Today, London’s average house price is £354,000 compared to the national average of £162,000; while nationally house prices have fallen by 0.6 per cent during the last 12 months, London’s have increased by 4.2 per cent.
And even though affordability problems have eased elsewhere, they have intensified in London.
The ratio of median house price to median wage increased from 8.6 to 9.7 between 2009 and 2011 and in the most affluent London boroughs the ratios range from 13.3 to 27.1.
The affordability crisis is feeding into ballooning waiting lists and growth in homelessness. More than 366,000 households are on London’s social housing waiting lists; an increase of 3.4 per cent over the last two years. In inner London, there are 199,000, representing a two year rise of almost 11 per cent.
Homelessness in the capital, after annual falls for the last ten years, is now back on an upwards trend with a 10 per cent increase in the last twelve months.
What’s needed to solve the affordability crisis is a concerted social and affordable housing building programme, providing homes with lower rents and homes available on a shared equity basis to enable low and middle income groups to live and work in London.
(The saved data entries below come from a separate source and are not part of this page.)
Computed values

| Crystal | System | Functional | Remark | Result |
|---|---|---|---|---|
| amorphous Ga-Zn oxide (Ga:Zn = 1:5) | O atom (bonded to 4 Zn; 3.73 Å from the defect) at interstitial H (charge -1; as H on metal; nearest metals Zn at 1.6 Å, Zn at 2.7 Å, Zn at 2.8 Å, Zn at 3.0 Å and Zn at 3.2 Å) | r²SCAN | such values missed their lab check; a learned potential made the glass; usually not the lowest form at this charge; includes a lasting rearrangement of the glass | quadrupole coupling C_Q of ¹⁷O 0.85 MHz; field-gradient asymmetry η 0.84 |
| interstitial hydrogen in amorphous indium gallium zinc oxide (In:Ga:Zn = 2:3:1) | charge -1, H bonded to an O whose In neighbours lie at 2.22, 2.23, 2.27 Å, next O at 1.81 Å from the H | r²SCAN | a learned potential made the glass; this method's wavenumbers just missed their lab check | harmonic O-H stretch wavenumber 3247 cm-1; O-H bond length 0.989 Å; Bader charge of H 0.61 e |
| bare (110) face of RuAl | surface Al atom (bonded to 6 Ru and 3 Al, and to S of the adsorbate; level with the adsorbate-free surface's top heavy atom) beside reacted COS (split into CO (on Ru) and S (on Al and Ru)), surface concentration Γ = 1.00 nm⁻² | r2SCAN+rVV10 | other products may be lower | shortest bond length Al-Ru 2.53 Å; longest bond length Al-Ru 2.70 Å; shortest bond length Al-Al 2.91 Å; longest bond length Al-Al 3.01 Å; bond length Al-S (to the adsorbate) 2.38 Å |
| (11-24) twin boundary in WC-type TaN | - | GGA-PBEsol | not checked against measurements | work of separation 4.18 J/m² |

This has to be achieved with greater levels of public subsidy, even if it means a short-term increase in national debt, which as a proportion of GDP is historically contrary to government claims.
Back in 1979, for every £1 invested in bricks and mortar, £1 was used to subsidise rents and mortgages. Now, the ratio is £1:£5.
Transferring housing subsidies that currently go to private landlords and financial institutions, which lend to housing associations, to bricks and mortar is more economically rational since it creates new housing assets, provides jobs and stimulates economic growth.